Book Review: The Wind Knows My Name by Isabel Allende
Vienna, 1938. Samuel Adler is five years old when his father disappears during Kristallnacht – the night their family loses everything. As her child’s safety seems ever harder to guarantee, Samuel’s mother secures a spot for him on the last Kindertransport train out of Nazi-occupied Austria to England. He boards alone, carrying nothing but a change of clothes and his violin.
Arizona, 2019. Eight decades later, Anita Diaz and her mother board another train, fleeing looming danger in El Salvador and seeking refuge in the United States. But their arrival coincides with the new family separation policy, and seven-year-old Anita finds herself alone at a camp in Nogales. She escapes her tenuous reality through her trips to Azabahar, a magical world of the imagination. Meanwhile, Selena Duran, a young social worker, enlists the help of a successful lawyer in hopes of tracking down Anita’s mother.
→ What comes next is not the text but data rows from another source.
# Learned estimates of DFT results for known or invented materials (not first-principles results)

| Compound | Space group | Case | Method | Remark | Result |
|---|---|---|---|---|---|
| crystalline Nb₃RuN₄ deposited on amorphous ZrO₂ | - | - | ML-r2SCAN | a learned potential made the glass; this method failed a lab check | effective work function of the metal on the dielectric 3.75 eV |
| GdZn₁₅InAg₁₈Au₉ | P1, triclinic | - | ML-r2SCAN | - | plasma frequency ωp 5.04 eV |
| OsTe₂Cl₁₂ (010) | Fdd2, orthorhombic | - | ML-r2SCAN+rVV10 | - | surface energy γ 0.13 J m⁻² |
| Hf₂₁Mg₆Bi₂As₇C₈ (010) | Pc, monoclinic | - | ML-r2SCAN | - | WF 3.72 eV |
| HoRu₂Bi₂ | I4/mmm, tetragonal | - | ML-r2SCAN | - | K0 72 GPa |
| PbYb₆O₄(PO₄)₄ | P1̄, triclinic | - | ML-HSE06 | without LO-TO splitting | top zone-centre optical mode 1146 1/cm |
| CdZnTe₂(100) [zincblende (110)]/CaMg₂N₂(0001) | - | - | ML-r2SCAN+rVV10 | this method failed a lab check | W_sep 0.51 J m⁻² |
| Al₃Sc(111) on top of ZrO₂(100) (polar orthorhombic hafnia type) | - | - | ML-r2SCAN+rVV10 with HSE06 band edges | - | n-type barrier height 1.16 eV |
| ordered MgTe₀.₇₅S₀.₂₅ | Pmm2, orthorhombic | - | ML-r2SCAN | - | r2SCAN electronic dielectric constant 4.81 |
| KGaS₂ (101̄0) | P3m1, trigonal | - | ML-r2SCAN | - | surface energy γ 0.19 J m⁻² |
| VW₂O₆ (211) | P4₂/mnm, tetragonal | - | ML-RPBE | - | energy of carbon adsorption with the revised Perdew–Burke–Ernzerhof (RPBE) functional 3.30 eV |
| amorphous Si86Sr14 oxynitride with 32% N | - | - | ML-r2SCAN+rVV10 | a learned potential made the glass | mass density ρm 2.88 g/cc |
| BaAl₂Sb₂O₇ | R32, rhombohedral | K_{Ba} | ML-DD-RSH-CAM | further charges may be stable | acceptor ionization energy (-1/0) 1.44 eV |
| MnNi₃/GaP(110) interface | - | - | ML-r2SCAN | - | areal energy density of the interface 1.23 J m⁻² |
| Cs4Ti2BeCuS8 | C2/c | - | ML-HSE06 | - | predicted electronic band gap 1.55 eV |
| ScRe₂ | P6₃/mmc, hexagonal | - | ML-r2SCAN | - | electrical resistivity at 300 K 52 μΩ cm |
Surrogate-model predictions for known or invented materials (not first-principles results).

ML-r2SCAN meta-GGA gives BaMg5Ga2 in Immm a bare plasma frequency ωpl of 4.13 eV.
ML-r2SCAN meta-GGA gives monoclinic Ga3Ge2 in P21/m, #11 a bare plasma frequency ωpl of 4.77 eV.
ML-r2SCAN meta-GGA gives HoPt2Ge2 in I4/mmm a bare plasma frequency ωpl of 5.28 eV.
ML-r2SCAN meta-GGA gives hexagonal Sc4SbTeSe2 in P-6c2, #188 a bare plasma frequency ωpl of 2.99 eV.
ML-r2SCAN meta-GGA predicts that monoclinic VCeB3 in P21/m, #11 has a bare plasma frequency ωpl of 2.33 eV.
ML-r2SCAN meta-GGA predicts that MgHfMn2 in P1 has a bare plasma frequency ωpl of 1.63 eV.
ML-r2SCAN meta-GGA gives Nb2Au3 in I4/mmm a bare plasma frequency ωpl of 5.21 eV.
ML-r2SCAN meta-GGA gives ZrTiBa4 in P4/mmm a bare plasma frequency ωpl of 1.89 eV.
Task: estimate the ML-r2SCAN result for a neutral O vacancy (Vac(O)) in KMg2V4Pd8O24 (P2/m) (O-rich).
Answer: defect formation enthalpy ΔHf 1.49 eV

Task: estimate the ML-r2SCAN result for a neutral Cu vacancy (VCu) in CuPdS2 (C2/m) (Cu-rich).
Answer: defect formation enthalpy ΔHf 0.94 eV

Q: What does ML-r2SCAN give for a neutral Co vacancy (VCo) in MnCo2Sn3 (Cmmm) (Co-rich)?
A: The defect formation enthalpy ΔHf is 0.25 eV.

Q: What does ML-r2SCAN give for a neutral N vacancy (VN) in ZnBeGe2N4 (I-42m) (N-rich)?
A: The defect formation enthalpy ΔHf is 3.24 eV.

Task: estimate the ML-r2SCAN result for a neutral O vacancy (VO) in Ba2CoNbO6 (Fm-3m) (O-rich).
Answer: defect formation enthalpy ΔHf 3.75 eV

Task: estimate the ML-r2SCAN+rVV10 result for a neutral Mn vacancy (VMn) in C4H20MnAs4Te2 (C2/c) (Mn-rich).
Answer: defect formation enthalpy ΔHf 2.28 eV

Task: estimate the ML-r2SCAN+rVV10 result for a neutral O vacancy in Sc2GeO4 (C2/m) (O-rich).
Answer: defect formation enthalpy ΔHf 5.42 eV

Q: What does ML-r2SCAN give for a neutral Mg vacancy (VMg) in Mg3GeS4 (I-42m) (Mg-rich)?
A: The defect formation enthalpy ΔHf is 3.56 eV.

Task: estimate the ML-r2SCAN result for a neutral O vacancy (VO) in MgNi2O4 (P-1) (O-rich).
Answer: defect formation enthalpy ΔHf 2.15 eV

Q: What does ML-r2SCAN give for a neutral Ru vacancy (VRu) in HfCoRuGa (F-43m) (Ru-rich)?
A: The defect formation enthalpy ΔHf is 1.21 eV.

Task: estimate the ML-r2SCAN result for a neutral O vacancy (VO) in Ba2CaO4 (I4/mmm) (O-rich).
Answer: defect formation enthalpy ΔHf 0.19 eV

Task: estimate the ML-r2SCAN result for a neutral Cu vacancy (VCu) in N3Cu (I-43m) (Cu-rich).
Answer: defect formation enthalpy ΔHf 0.26 eV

the V(110)/C(0001) (graphite type) interface was studied in ML-r2SCAN+rVV10 (remark: this method failed a lab check), where its work of separation equals 1.7 J/m2.
One iridium and one titanium atom with their lattice sites swapped in Ti-Ir compound TiIr (#65) (charge: 0) was studied in ML-r²SCAN, where its antisite pair formation energy (nearby sites) equals 2.3 eV.
A (110)-oriented surface of AgCdGaSe3 (silver cadmium gallium selenide) (#20) was studied in ML-r2SCAN+rVV10, where its ionization energy equals 5.9 eV.
Within ML-r2SCAN+rVV10, a (310)-oriented ordered Cs2Te0.8Se0.2 surface (#87) is found to have an ionization energy of 2.9 eV.
the hexagonal GaN(10-10)/trigonal CaMg2N2(0001) heterointerface was studied in ML-r2SCAN+rVV10 with HSE06 band edges, where its band offset VBM(GaN) − VBM(CaMg2N2) equals -0.8 eV.
Al26.5Y15Sr2.6O38N17.9 glass was studied in ML-r2SCAN with HSE06's shift (remark: a learned potential made the glass; this method failed a lab check), where its predicted optical band gap (Tauc) equals 4.1 eV.
a film of Be3Ti on a-HfO2, with 7 O/nm² at the interface was studied in ML-r²SCAN (remark: a learned potential made the glass), where its unrelaxed W_sep equals 3.3 J/m2.
Within ML-r2SCAN+rVV10, the (11-21) surface of CuPdIrS4 (P-62m) is found to have a work function Φ of 5.6 eV.
B17Nb9Sn8.7O65.3 glass was studied in ML-r2SCAN+rVV10 (remark: a learned potential made the glass), where its energy of formation equals -2.4 eV atom⁻¹.
Within ML-r²SCAN, a (110)-oriented ordered Sr0.5Ca0.5F2 surface (#36) (from the bulk band edges) is found to have an ionization energy of 7.7 eV.
Within ML-r²SCAN, Dy2NCl3 (#60) is found to have a hole effective mass m_h* of 2.8 m_e.
Within ML-r2SCAN+rVV10, a cubic Cu3NbSe4(100)/tetragonal NdOCl(001) stack (remark: this method failed a lab check) is found to have a work of separation of 0.6 J/m2.
Within ML-r²SCAN, a neutral missing cadmium atom in Gd2CdO4 (gadolinium cadmium oxide) (#12) (at the Cd-rich extreme) is found to have a formation enthalpy of 4.5 eV.
Within ML-r²SCAN, a (001)-oriented Zn(OH)F surface (#62) (from the bulk band edges) is found to have an ionization energy of 6.6 eV.
Sr3Li4MgN4 (strontium lithium magnesium nitride) (#12) was studied in ML-r²SCAN, where its bulk elastic modulus equals 68 GPa.
The (112) surface of KTlCl4 (I41/a) was studied in ML-r2SCAN+rVV10, where its specific surface energy equals 0.2 J/m2.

Learned estimates of DFT results for possibly hypothetical materials:

[ML-r2SCAN+rVV10] monolayer WS2 on Bi(01-12): unrelaxed work of separation = 0.34 J/m²
[ML-DFT-r2SCAN] NbN/Ga2AsP(110) metal-semiconductor junction: interface energy = 0.79 J/m²
[ML-DFT-HSE06] strontium hafnium tin oxide Sr4Hf3SnO12 (#2), Cl_O defect (remark: further charges may be stable): transition level above valence band (+1/0) = 5.10 eV
[ML-RPBE] ordered Ba0.75Sr0.25Cu (10-13) (#194): adsorption energy of H by RPBE = -0.42 eV
[ML-r2SCAN+rVV10] palladium cobalt fluoride PdCoF7 (#15): bulk modulus = 42.4 GPa
[ML-r2SCAN+rVV10] lutetium gallium selenide LuGaSe3 (#11): mean electron mass = 0.44 m_e
[ML-r2SCAN+rVV10 with HSE06 band edges] CdHgBi2Se5 (Pmma), Hg on Bi's site (remark: further charges may be stable): transition level above valence band (0/-1) = 0.10 eV
[ML-r2SCAN+rVV10, quasi-harmonic to first order] yttrium tantalum cobalt antimonide YTaCo2Sb2 (#31): mean linear thermal expansion at 300 K by r2SCAN = 7.7 10⁻⁶/K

formula & space group & theory & remark & result \\
\hline
ZnRhIn₄ & Pmma & ML-r2SCAN & - & mean imaginary dielectric constant ε₂ due to interband transitions at wavelengths of 800 to 2500 nm 47.7 \\
Sc11Bi3Se21 & Cmc21 & ML-r²SCAN+rVV10 shifted to the HSE06 gap & - & estimated energy difference ΔE (absorption onset minus band gap) 0.275 eV \\
Mn5SiP2 & P-3m1 & ML-r²SCAN+rVV10 & - & saturation magnetization 0.444 T \\
Ba2Ca2PRh & P4/mmm & ML-r2SCAN & - & elastic tensor component C33 55 GPa \\
Sb₃TiSn₂(PO₄)₆ & R3 & ML-r²SCAN+U shifted to the HSE06 gap & - & photon energy at which the direct absorption coefficient reaches 10 μm⁻¹ 3.48 eV \\
MgNiAu & Cm & ML-r2SCAN & - & abs. cross section per particle volume (small sphere in water, 400–700 nm) 17.7 μm²/μm³ \\
CuMnRh₄Se₈ & F4̄3m & ML-r2SCAN & - & vibrational free energy F_vib at T = 1000 K -382 meV per atom \\
Al5In2Ga4Au7 & Pm & ML-r2SCAN & - & abs. cross section per particle volume (small sphere in water, 400–700 nm) 11.9 μm²/μm³ \\
Ba₂CaZn₉Ag₆ & Cm & ML-r2SCAN & - & Pugh ratio (K/G) 3.51 \\
HfNi₃Cu₂ & Cmmm & ML-r2SCAN & - & transverse speed of sound 2.71 km s⁻¹ \\
LaSc₇Cd₈Te₈P₈ & C2/m & ML-r²SCAN+rVV10 and r²SCAN & - & wavenumber of the highest-lying longitudinal polar phonon 352 cm^-1 \\
CaHf₈TaInGa₆ & P4/mmm & ML-r2SCAN & - & D(E_F) with spin-orbit interaction 0.582 per eV per atom \\
P63/mmc Ti3SiC2(0001) on F-43m AlAs(110) & - & ML-r²SCAN+rVV10 with HSE06 band edges & this method failed a lab check & hole Schottky barrier 1.43 eV \\
Mg5Sc5Sn6 & Amm2 & ML-r2SCAN & - & Debye temperature 339 K \\
Bi₂ZnF₁₂ & P1̄ & ML-r²SCAN+rVV10 and r²SCAN & - & wavenumber of the highest-lying longitudinal polar phonon 627 cm^-1 \\
Ag₅Ni₄Cu & P4/mmm & ML-r2SCAN & - & elastic tensor component C33 164 GPa \\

{"compound": "Ag3Sb/4H-SiC(000-1) contact", "method": "ML-r²SCAN with HSE06 band edges", "remark": "this method failed a lab check", "φBn [eV]": 2.7}
{"compound": "Pd3B on InAlP2(001)", "method": "ML-r²SCAN with HSE06 band edges", "remark": "this method failed a lab check", "φBn [eV]": 1.2}
{"compound": "RhSn2/AlGaN2(10-10) contact", "method": "ML-r²SCAN with HSE06 band edges", "remark": "this method failed a lab check", "φBn [eV]": 2.1}
{"compound": "Ti2AlC/ZnTe(110) contact", "method": "ML-r²SCAN with HSE06 band edges", "remark": "this method failed a lab check", "φBn [eV]": 0.9}
{"compound": "TiAl on H-terminated diamond(111)", "method": "ML-r²SCAN with HSE06 band edges", "remark": "this method failed a lab check", "φBn [eV]": 4.8}
{"compound": "ScIn3/H-terminated diamond(001) contact", "method": "ML-r²SCAN with HSE06 band edges", "remark": "this method failed a lab check", "φBn [eV]": 4.8}
{"compound": "Ni/H-terminated diamond(110) contact", "method": "ML-r²SCAN with HSE06 band edges", "remark": "this method failed a lab check", "φBn [eV]": 4.9}
{"compound": "Mg2Er on Ge(001)", "method": "ML-r²SCAN with HSE06 band edges", "remark": "this method failed a lab check; 4f levels left out", "φBn [eV]": 0.3}
{"compound": "Nb3Ga2 on ZnS(001)", "method": "ML-r²SCAN with HSE06 band edges", "remark": "this method failed a lab check", "φBn [eV]": 1.2}
{"compound": "ScPt3 on c-BN(001)", "method": "ML-r²SCAN with HSE06 band edges", "remark": "this method failed a lab check", "φBn [eV]": 3.5}
{"compound": "YGa6 on CdTe(110)", "method": "ML-r²SCAN with HSE06 band edges", "remark": "this method failed a lab check", "φBn [eV]": 0.1}
{"compound": "SrGe/InGaP2(001) contact", "method": "ML-r²SCAN with HSE06 band edges", "remark": "this method failed a lab check", "φBn [eV]": 0.6}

1L SnSe<sub>2</sub> in contact with Td-WTe<sub>2</sub> by ML-r2SCAN+rVV10 -> W<sub>ad</sub> (unrelaxed) 0.3 J/m^2
Nb3SN3O2 (space group P21) by ML-r²SCAN -> κ<sub>L</sub> (avg., isotopically pure, 300 K, r2SCAN-BTE) 11 W/m·K
C12H20CoN2O12 (space group P-1) by ML-r2SCAN+U+rVV10 -> valence-band hole effective mass 16 m_0
Mn<sub>9</sub>Al<sub>6</sub>Cr<sub>2</sub>Si<sub>3</sub>B<sub>16</sub> (space group P4mm) by ML-r²SCAN -> plasma energy ħω_p 2.0 eV
In4UTe3 (space group I4/mmm), neutral vacancy on the In sublattice (V_In), In-rich by ML-r2SCAN+rVV10 -> E<sub>f</sub> 0.2 eV
film of Mg<sub>0.8</sub>Si<sub>0.2</sub>O<sub>1.2</sub> on GaN by ML-r2SCAN with hybrid band edges (remark: a learned potential made the glass; this method failed a lab check) -> CBO (Mg<sub>0.8</sub>Si<sub>0.2</sub>O<sub>1.2</sub> relative to GaN) 1.8 eV
Pt(001)–MgSiN<sub>2</sub>(100) (β-NaFeO2 structure) interface by ML-r2SCAN+rVV10 with HSE06 band edges -> Schottky barrier Φ<sub>n</sub> 3.7 eV
AgB<sub>5</sub>C (space group C2/m) by ML-r²SCAN -> E<sub>form</sub> 0.0 eV/atom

# Values estimated by a neural network for real and hypothetical materials

compound, space group, functional, plasma frequency [eV]
orthorhombic BaIn, #51, ML-r²SCAN, 3.09
tetragonal Co2PtSi2, #127, ML-r²SCAN, 3.60
tetragonal CPb2S3Sn4, #123, ML-r²SCAN, 3.03
BaBiP, P213, ML-r²SCAN, 2.07
SmPdCd, P-62m, ML-r²SCAN, 3.57
La6Ru2Au, Immm, ML-r²SCAN, 1.98
monoclinic Al6MgNi5, #10, ML-r²SCAN, 5.49
Sc2V5Co5Ni8, P1, ML-r²SCAN, 1.73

Formula, Space group, Theory, Result
Ag2HfO3, P1, ML-r2SCAN, mh 2.50 m0
Ag5TcO6, "C2/m, No. 12", ML-r2SCAN, mh 1.29 m0
FeWO4F, C2/c, ML-r2SCAN+U, mh 4.3 m0
Ca2MnNbO6, "P21/c, No. 14", ML-r2SCAN+U+rVV10, mh 1.48 m0
Cs4Sb2Te5, "Cm, No. 8", ML-r2SCAN+rVV10, mh 2.19 m0
In2BrCl, Pmc21, "ML-HSE06 with spin-orbit coupling where it matters, averaged at 300 K", HSE06 mean hole effective mass mh* 0.42 m0
KTi4Cl11, P1, ML-r2SCAN+U+rVV10, mh 8.9 m0
Hg2Bi3SbTe2O14, P1, ML-r2SCAN, mh 3.08 m0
Predictions of a model fitted to DFT for known or invented materials (not first-principles results):

Formula & Functional & Remark & Valence-band edge of the first layer above that of the second layer [eV] \\
\hline
GaSb/InSb interface, pseudomorphic on InAs(110) & ML-HSE06 + spin-orbit coupling & this method failed a lab check & -0.36 \\
ZnTe$_{0.6875}$S$_{0.3125}$/Al$_{0.8125}$In$_{0.1875}$P interface, pseudomorphic on GaAs(001) & ML-HSE06 + spin-orbit coupling & this method failed a lab check & 0.78 \\
Ga$_{0.125}$In$_{0.875}$As/In$_{0.6875}$Al$_{0.125}$Ga$_{0.1875}$As interface, pseudomorphic on InP(110) & ML-HSE06 + spin-orbit coupling & this method failed a lab check & 0.15 \\
In$_{0.25}$Al$_{0.5}$Ga$_{0.25}$N/Ga$_{0.9375}$In$_{0.0625}$N interface, pseudomorphic on GaN(10$\bar{1}$0) & ML-HSE06 + spin-orbit coupling & this method failed a lab check & -0.15 \\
{"compound": "Sc2Ni4ZnSn3", "space_group": "P4/mbm", "method": "ML-DFT (r2SCAN)", "estimated E_g (with SOC) [eV]": 0.00}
- As7 Ge9 P30 Se4 (#5): ML-GW (G0W0 from r²SCAN) predicted band gap 0.9 eV
- B36 Sb1 Sc17 (#166): ML-DFT-HSE06 predicted band gap 0.0 eV
- Tl2Te (Fm-3m): ML-DFT-HSE06 predicted band gap 0.4 eV
- Cu1 O66 Pa24 Sr5 (#1): ML-DFT-HSE06 predicted band gap 3.2 eV
- ZnIn2SnAs4 (Pmn21): ML-GW (G0W0 from HSE06) predicted band gap 0.7 eV
- Co1 F8 Li5 (#65): ML-DFT-HSE06 predicted band gap 4.9 eV
- Sn3(BiO3)2 (P-3m1): ML-DFT-HSE06 predicted band gap 0.8 eV
- Bi4 K2 P6 Pb1 Se20 (#14): ML-DFT-HSE06 predicted band gap 2.2 eV
- Mg11Cd4SnSe16 (P-4m2): ML-HSEsol predicted band gap 1.2 eV
- Ga1 In1 S5 Sr2 (#36): ML-DFT-HSE06 predicted band gap 2.8 eV
- Ba4 Li12 Na6 Se13 (#204): ML-DFT-HSE06 predicted band gap 3.5 eV
- As1 Au6 In1 (#123): ML-DFT-HSE06 predicted band gap 0.0 eV
- Br4 Cl2 Fr2 Te1 (#139): ML-DFT-HSE06 predicted band gap 2.7 eV
- Cl18 Cs2 Na7 Tl1 Y2 (#14): ML-DFT-HSE06 predicted band gap 3.6 eV
- Ba1 Ga2 Ge1 S6 (#15): ML-DFT-HSE06 predicted band gap 3.0 eV
- Se3 Sr2 Zn1 (#62): ML-DFT-HSE06 predicted band gap 2.8 eV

Estimates, from a fitted model

Columns: ML-estimated melting point [kelvin]; ML-estimated isotropic shear modulus [GPa]
GaCuP2Se6 [P-31c] 866, 14.3
RbEuF₃ 1278, 20.5
In₅Ag [#164] 435, 9.3
Cd3(BiO3)2 1230, 29.0
TiY₃Au₅ 1562, 35.1
NaTlI₂ [#140] 701, 7.4
La₂PCl₃ 1354, 22.0
Cd₄OBr₆ 808, 10.2
SOF₄ 157, 3.89
Sr3Si 1095, 10.9
Lu₂GeI₂ 1478, 16.8
BrS2 352, 6.0
Cs3CeI6 915, 5.2
Ag2MoO3 1216, 29.9
CaY 1257, 14.5
Sm2NCl3 1325, 24.4
ScCo₃Cd₉ [#12] 977, 35.7
ScI₃ [#148] 1020, 9.5
Cu₀.₁₄Te₀.₈₆ 636, 15.4
Sr₅P₃H 1554, 27.4
InSb₂Se₆Zn 898, 14.4
Sr₂GaH₇ 892, 26.1
MgAlInS₄ 1353, 25.1
BaK₂Mg(PO₄)₂ 1463, 41.8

Neural-network predictions for known or invented materials:

Crystal; Space group; Functional; Remark; Result
Hf3W on amorphous ZrO2; -; ML-r2SCAN meta-GGA; "a learned potential made the glass; this method failed a lab check"; effective work function 3.69 eV
orthorhombic Sc2ZrTe4Se; Pnma; ML-r2SCAN+rVV10; -; shear modulus 25.5 GPa
rhombohedral BaMg4Se8; R-3m; ML-r2SCAN+rVV10; -; bulk modulus 37.2 GPa
orthorhombic LaPtAl2; Cmcm; ML-r2SCAN meta-GGA; -; formation energy -1.00 eV per atom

Intertwining past and present, The Wind Knows My Name tells the tale of these two unforgettable characters, both in search of family and home. It is both a testament to the sacrifices that parents make, and a love letter to the children who survive the most unfathomable dangers – and never stop dreaming.
Published by
Released June 2023
My Thoughts:This is a novel about refugees and the act of seeking refuge within another country, but in true Allende style, it tells this story sweeping from Vienna at the beginning of the Holocaust through to America in the Trump era, via a collection of characters who seemingly are unconnected. The point at which you begin to see their connections is where the Allende magic sets in, the way in which she can weave a story over so many decades and continents and then draw it all together with such perfection. The Wind Knows my name is very much a love story, but not of the romantic sort, of the human connection variety.
The story set in the present day is political in every way. Allende is at that point in her career where I’d say she can pretty much write whatever she likes with no fear of backlash, and she wields this literary power with precision. The story of Anita is but one example of a harsh reality for refugee children and their terrified families. America is not the only country that is guilty of separating children from their parents and detaining them indefinitely. Allende tells this aspect of the story with an honest lens that was brutally affecting.
As always, the writing is beautiful. I find Allende incomparable to any other author. I am incapable of being objective when reviewing her novels – I’ve said this, I think, in every review I’ve ever written on her work. Each new release offers a journey and I never really know where I’m going to end up, but I am always sure that I’ll be swept away and dazzled.
Thanks to the publisher for the review copy.